Task statement: Go through the records below and copy out every line that contains the word "diffraction".

[Data records]
>>
compound & space group & experiment & theory & volume [Å³/atom] \\
\hline
Os2GeSi & P21 & - & r2SCAN meta-GGA & 14.1 \\
Li3MgHf12N16 & C2/m & - & r2SCAN meta-GGA & 11.1 \\
Na6Li16CaP8 & Fm-3m & - & r2SCAN+rVV10 & 15.3 \\
Ag2SiO3 & P212121 & volume 13.35 Å³/atom (diffraction) & r2SCAN meta-GGA & 13.4 \\
γ′-GaSe & - & GaSe (P63/mmc): volume 24.24 Å³/atom (diffraction) & r2SCAN+rVV10 & 24.6 \\
KLiNb2Se4 & P-3m1 & - & r2SCAN+rVV10 & 20.2 \\
WSi2 & P2/m & WSi2 (I4/mmm): volume 13.48 Å³/atom (diffraction) & r2SCAN meta-GGA & 13.4 \\
KSbS2 & C2/c & - & r2SCAN+rVV10 & 28.6 \\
<<
Result of the task:
Ag2SiO3 & P212121 & volume 13.35 Å³/atom (diffraction) & r2SCAN meta-GGA & 13.4 \\
γ′-GaSe & - & GaSe (P63/mmc): volume 24.24 Å³/atom (diffraction) & r2SCAN+rVV10 & 24.6 \\
WSi2 & P2/m & WSi2 (I4/mmm): volume 13.48 Å³/atom (diffraction) & r2SCAN meta-GGA & 13.4 \\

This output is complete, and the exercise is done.